Here's one way to think about what's happening. If we think of a function $f (t)$ as a "signal", then we can define the reverse signal $f^{-}$ by

f^{-} (t) = f (- t) .

Note that we are not saying inverse, but reverse. The graph of $f^{-}$ looks like the "reverse" of the graph of $f$ , i.e., the reflection across the $y$ -axis. For example, the image below shows that graph of a function $f (t)$ in red, and the graph of its reverse in blue:

Properties of signal reversal

You can easily verify the following properties about reversal:

$(f^{-})^{-} = f$
$f$ is even $\Leftrightarrow$ $f^{-} = f$
$f$ is odd $\Leftrightarrow$ $f^{-} = - f$
$(F f)^{-} = F^{- 1} f$
$(F^{- 1} f)^{-} = F f$
$F (f^{-}) = F^{- 1} f$
$F (f^{-}) = (F f)^{-}$
$F^{- 1} (f^{-}) = (F^{- 1} f)^{-}$

(I'll probably add in the shorts proofs of each of these properties at some point, but none are diabolical, I promise.)

Using reversal to compute some Fourier transforms

Let's assume for the moment that we do indeed have $F^{- 1} sinc = Π$ . We can now use the reversal properties to compute the (forward) Fourier transform of $sinc$ :

F sinc = (F^{- 1} sinc)^{-} = Π^{-} = Π .

Similarly, if we assume we do indeed have $F^{- 1} {sinc}^{2} = Λ$ , then we can immediately deduce

F {sinc}^{2} = (F^{- 1} {sinc}^{2})^{-} = Λ^{-} = Λ .

Fourier transforms of even and odd functions

Suppose $f$ is an even function, i.e., $f^{-} = f$ . Then

(F f)^{-} = F (f^{-}) = F f,

and so $F f$ is also an even function. We've already seen three examples of this: the rectangle function, the triangle function and the Gaussian function are all even, and their Fourier transforms were all even, as well.

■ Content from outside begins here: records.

chalcopyrite ZnGeP2 (space group #122)
functional: r²SCAN
K_0: 84 GPa
observed: bulk modulus = 79 GPa (energy-dispersive x-ray diffraction in a diamond anvil cell)

O3 Si1 Sr1(010) surface (space group #33), 5.6 Å slab
functional: optB86b-vdW
CBM depth below vacuum: 2.01 eV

Similarly, if $f$ is an odd function (so $f^{-} = - f$ ), then

(F f)^{-} = F (f^{-}) = F (- f) = - F f,

and so $F f$ is also an odd function.

Conjugate symmetry for real-valued functions

Suppose $f$ is a real-valued function (like it always is for us). You can then easily show that

(F f)^{-} = \overset{―}{F f} .

For example, when $f (t)$ is our one-sided exponential decay function, we have

(F f) (s) = \frac{1}{1 + 2 π i s} .

Sure enough, we have

(F f)^{-} (s) = (F f) (- s) = \frac{1}{1 - 2 π i s} = \overset{―}{(\frac{1}{1 + 2 π i s})} = \overset{―}{(F f) (s)} .

Example: Two-sided exponential decay

Consider the two-sided exponential decay function

g (t) = e^{- | t |} = {\begin{cases} e^{t}, & for t < 0 \\ e^{- t}, & for t \geq 0 \end{cases}

If we let $f (t)$ be our one-sided exponential decay function from earlier, then notice that for every value of $t$ except $t = 0$ we have

g (t) = f (t) + f^{-} (t) .

It follows that

\begin{aligned} (F g) (s) & = (F f) (s) + (F f^{-}) (s) \\ = \frac{1}{1 + 2 π i s} + \overset{―}{(F f) (s)} \\ = \frac{1}{1 + 2 π i s} + \frac{1}{1 - 2 π i s} \\ = \frac{2}{1 + 4 π^{2} s^{2}} . \end{aligned}

Shifting and stretching

Suppose $f (t)$ is a function with a known Fourier transform. One of the first things we learn in precalculus is how manipulating the inputs and outputs of a function affects the graph of that function. For example, we know that the curve defined by $y = f (t + b)$ looks like the curve defined by $y = f (t)$ shifted to the left by $b$ units, while the curve defined by $y = f (a t)$ looks like the curve defined by $y = f (t)$ horizontally compressed by a factor of $| a |$ (and reflected across the $y$ -axis if $a < 0$ .)

It turns out that we have similar knowledge about how the Fourier transform of a function is affected when we modify the input (or outputs) of the function.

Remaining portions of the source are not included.